If you are wondering why you get 2 posts in such quick succession, it is because I had this week off work - so I had more time to read. "The Anatomy of Ghosts" took me longer to read, and the post took me a couple of days to think about and write. However, "The Glassblower of Murano" is a less complex book, and the ideas are easier to read about and assimilate - hence this post following on quite quickly.

In general terms this is not a book I would normally have selected to read. Marina Fiorato's book is primarily a romance, and I don't tend to read romances very much. A romance plot alone is not enough to hold my interest - old cynic that I am - and I need something else, a ghost story or a crime, to entertain me. A dash of romance in a book can be good, but my tolerance for sentiment is usually tested beyond endurance by a bucketload of the stuff.

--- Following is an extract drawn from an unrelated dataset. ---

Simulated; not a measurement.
{"material": "amorphous GeO₂ on InP", "family": "amorphous insulators on silicon, germanium and other cubic channels", "design": {"channel": "InP", "host": "Ge", "guest": null, "share": 0.2, "nitrogen": 0}, "what": "one periodic stack of amorphous GeO₂ and InP(001), with two interfaces", "formula": "In48Ge53O118P40", "method": "A stack is periodic, with two abrupt interfaces on InP(001), and has no native oxide, interlayer, hydrogen or fixed charge. Both of the channel's faces end in In. The insulator has just enough extra anions to take the electrons of the faces' cut bonds. The insulator was melted and quenched between the faces by the learned potential PET-MAD, with every mass set to 25 u, under restraints that keep the channel whole, its back bonds free of anions, the anions apart and the film unpolarised. Then r²SCAN relaxed it for up to about eight steps at one k-point, with the channel's inner planes held, and lined up the two sides by the potentials at their atoms. The insulator's edges are medians over 6 cells of the glass alone, which PET-MAD quenched and r²SCAN relaxed. They are from PBE0 with 1/ε∞ of exact exchange, in one snapshot of PET-MAD's zero-point and 300 K vibrations. The channel's edges are HSE06's at r²SCAN's lattice, with the valence edge raised as spin–orbit coupling raises r²SCAN's. The code is our DFT code, but for the channel's lattice and spin–orbit shift and the glass's ε∞, which are VASP's.", "check_against_measurements": {"summary": "This method failed its check, against internal photoemission from one group on 12 channels and photoemission from seven groups on silicon. Between channels, a change in the insulator's conduction edge over the channel's valence edge was 0.68 eV off (root mean square), where 0.5 was allowed and predicting no change gives 0.70. A change of insulator was 0.69 eV off for electrons, against 0.64, and 0.87 for holes, against 0.92. Without silica, both were about twice as far off as predicting no change. Against internal photoemission, the conduction edges of insulators other than silica lay 0.5 eV too low on silicon, on average, and 0.5 eV too high on germanium. Barriers for holes were 0.7 eV too high on average, and Al₂O₃'s and HfO₂'s on silicon 0.9 to 2.3 eV too high. Nine of the alloy channels weren't compared, SiGe among them. The channel's gap, which the barrier for electrons subtracts, is unchecked, as are the density, the permittivity and the bonds.", "properties": {}}, "caveats": ["The potential feels no long-range field, and it sets where the ions near the interface end up, and so the interface's dipole. Melting eight pairs again in r²SCAN moved their mean barriers by up to 0.7 eV, and the standard errors leave that out.", "A stack has a gap if r²SCAN gives it over 0.3 eV at its one k-point. The others are averaged in, and the mean is unsound if they are the majority.", "By our own rule, a cell is partly crystallised if its cations' strongest Bragg peak is over half a perfect crystal's. Glassy ones have 0.15 to 0.4 of it, and some lie between.", "The hybrid's gaps of these glasses can miss those of real films by about 2 eV either way. Silica's is 9.9 eV against a measured 8.9 (Afanas'ev and Stesmans, 2000)."], "this_stack": {"electron_barrier_ev": 2.196, "hole_barrier_ev": 3.12, "r2scan_gap_at_one_k_point_ev": 0.073}, "mean_of_all_stacks": {"electron_barrier_ev": 1.471, "hole_barrier_ev": 3.845, "percent_with_a_gap": 70.0}, "partly_crystallised": false, "strongest_bragg_peak_of_the_cations": 0.162, "mean_atom_of_the_channel_faces": {"bonds_to_insulator_anions": 2.875, "bonds_to_insulator_cations": 0.438, "bonds_along_the_face": 0.0, "share_with_under_four_bonds": 0.0}, "largest_force_left_ev_angstrom": 0.119, "quench_ps": 14.1, "structure_from_learned_potential": {"lattice_angstrom": [[11.81, 0.0, 0.0], [0.0, 11.81, 0.0], [0.0, 0.0, 34.885]], "sites_fractional": [["In", 0.9913, 0.0015, 0.4337], ["In", 0.2451, 0.2278, 0.431], ["In", 0.9918, 0.4868, 0.4017], ["In", 0.2746, 0.7615, 0.4187], ["In", 0.4623, 0.9953, 0.4347], ["In", 0.7508, 0.2839, 0.4248], ["In", 0.4878, 0.4734, 0.4292], ["In", 0.7684, 0.767, 0.4324], ["P", 0.1371, 0.3575, 0.3783], ["P", 0.3803, 0.1299, 0.3821], ["P", 0.129, 0.8878, 0.3838], ["P", 0.3822, 0.6172, 0.3797], ["P", 0.624, 0.3905, 0.3776], ["P", 0.8671, 0.1273, 0.3869], ["P", 0.6238, 0.8778, 0.3894], ["P", 0.8714, 0.6422, 0.3762], ["In", 0.9943, 0.2406, 0.3396], ["In", 0.2537, 0.0049, 0.3393], ["In", 0.0104, 0.7608, 0.3387], ["In", 0.2523, 0.501, 0.3382], ["In", 0.5039, 0.2532, 0.3389], ["In", 0.7458, 0.998, 0.3426], ["In", 0.5074, 0.752, 0.3415], ["In", 0.753, 0.5088, 0.3365], ["P", 0.125, 0.125, 0.2962], ["P", 0.375, 0.375, 0.2962], ["P", 0.125, 0.625, 0.2962], ["P", 0.375, 0.875, 0.2962], ["P", 0.625, 0.125, 0.2962], ["P", 0.875, 0.375, 0.2962], ["P", 0.625, 0.625, 0.2962], ["P", 0.875, 0.875, 0.2962], ["In", 0.0, 0.0, 0.2539], ["In", 0.25, 0.25, 0.2539], ["In", 0.0, 0.5, 0.2539], ["In", 0.25, 0.75, 0.2539], ["In", 0.5, 0.0, 0.2539], ["In", 0.75, 0.25, 0.2539], ["In", 0.5, 0.5, 0.2539], ["In", 0.75, 0.75, 0.2539], ["P", 0.125, 0.375, 0.2116], ["P", 0.375, 0.125, 0.2116], ["P", 0.125, 0.875, 0.2116], ["P", 0.375, 0.625, 0.2116], ["P", 0.625, 0.375, 0.2116], ["P", 0.875, 0.125, 0.2116], ["P", 0.625, 0.875, 0.2116], ["P", 0.875, 0.625, 0.2116], ["In", 0.0, 0.25, 0.1693], ["In", 0.25, 0.0, 0.1693], ["In", 0.0, 0.75, 0.1693], ["In", 0.25, 0.5, 0.1693], ["In", 0.5, 0.25, 0.1693], ["In", 0.75, 0.0, 0.1693], ["In", 0.5, 0.75, 0.1693], ["In", 0.75, 0.5, 0.1693], ["P", 0.125, 0.125, 0.1269], ["P", 0.375, 0.375, 0.1269], ["P", 0.125, 0.625, 0.1269], ["P", 0.375, 0.875, 0.1269], ["P", 0.625, 0.125, 0.1269], ["P", 0.875, 0.375, 0.1269], ["P", 0.625, 0.625, 0.1269], ["P", 0.875, 0.875, 0.1269], ["In", 0.9998, 0.0022, 0.0844], ["In", 0.2558, 0.2438, 0.084], ["In", 0.9984, 0.5016, 0.0854], ["In", 0.2572, 0.7449, 0.083], ["In", 0.4946, 0.0038, 0.0847], ["In", 0.7466, 0.2557, 0.0853], ["In", 0.4959, 0.5038, 0.0816], ["In", 0.7442, 0.7532, 0.0851], ["P", 0.1289, 0.3756, 0.0475], ["P", 0.3886, 0.1331, 0.039], ["P", 0.1292, 0.8768, 0.0432], ["P", 0.3832, 0.6344, 0.0367], ["P", 0.6259, 0.3758, 0.0407], ["P", 0.886, 0.1435, 0.0452], ["P", 0.6108, 0.8705, 0.0433], ["P", 0.8661, 0.6242, 0.0453], ["In", 0.0163, 0.271, 0.9957], ["In", 0.257, 0.0058, 0.0017], ["In", 0.0091, 0.7379, 0.0081], ["In", 0.2438, 0.4981, 0.0], ["In", 0.5162, 0.2641, 0.9872], ["In", 0.7389, 0.0222, 0.0185], ["In", 0.4998, 0.7754, 0.9833], ["In", 0.7439, 0.5081, 0.9946], ["Ge", 0.8768, 0.5829, 0.6442], ["O", 0.5585, 0.1899, 0.6828], ["Ge", 0.3299, 0.9871, 0.6156], ["O", 0.1166, 0.5601, 0.609], ["O", 0.9682, 0.4437, 0.7632], ["O", 0.829, 0.1611, 0.6335], ["O", 0.5212, 0.6029, 0.4654], ["Ge", 0.6157, 0.1104, 0.7199], ["Ge", 0.0579, 0.9812, 0.5934], ["O", 0.5229, 0.4392, 0.5816], ["O", 0.5755, 0.184, 0.7615], ["O", 0.3115, 0.9226, 0.5221], ["O", 0.2719, 0.3875, 0.8949], ["Ge", 0.3783, 0.4515, 0.5732], ["O", 0.1241, 0.1178, 0.9902], ["O", 0.955, 0.746, 0.8631], ["Ge", 0.6106, 0.6731, 0.8907], ["O", 0.6533, 0.8072, 0.5841], ["O", 0.0278, 0.0077, 0.9045], ["O", 0.3439, 0.8463, 0.8874], ["O", 0.5241, 0.7192, 0.854], ["Ge", 0.9961, 0.0693, 0.86], ["O", 0.193, 0.3017, 0.4891], ["O", 0.9776, 0.857, 0.7029], ["O", 0.9565, 0.1825, 0.9499], ["O",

In "The Glassblower of Murano" Fiorato's heroine, Nora Manin, leaves England for the Venice of her late father - who worked on the vaporetti - after her husband deserts her for another woman. She wants to work in the glass furnaces of Murano, like her Venetian ancestor, Corrado Manin, who was a master craftsman. The novel has a dual timeline, as her discovery of love and a talent for glassblowing in modern Venice is set against the unfurling of Corrado's story in the 1600s. In the process she embraces her full Italian name - Leonora - and discovers her heritage.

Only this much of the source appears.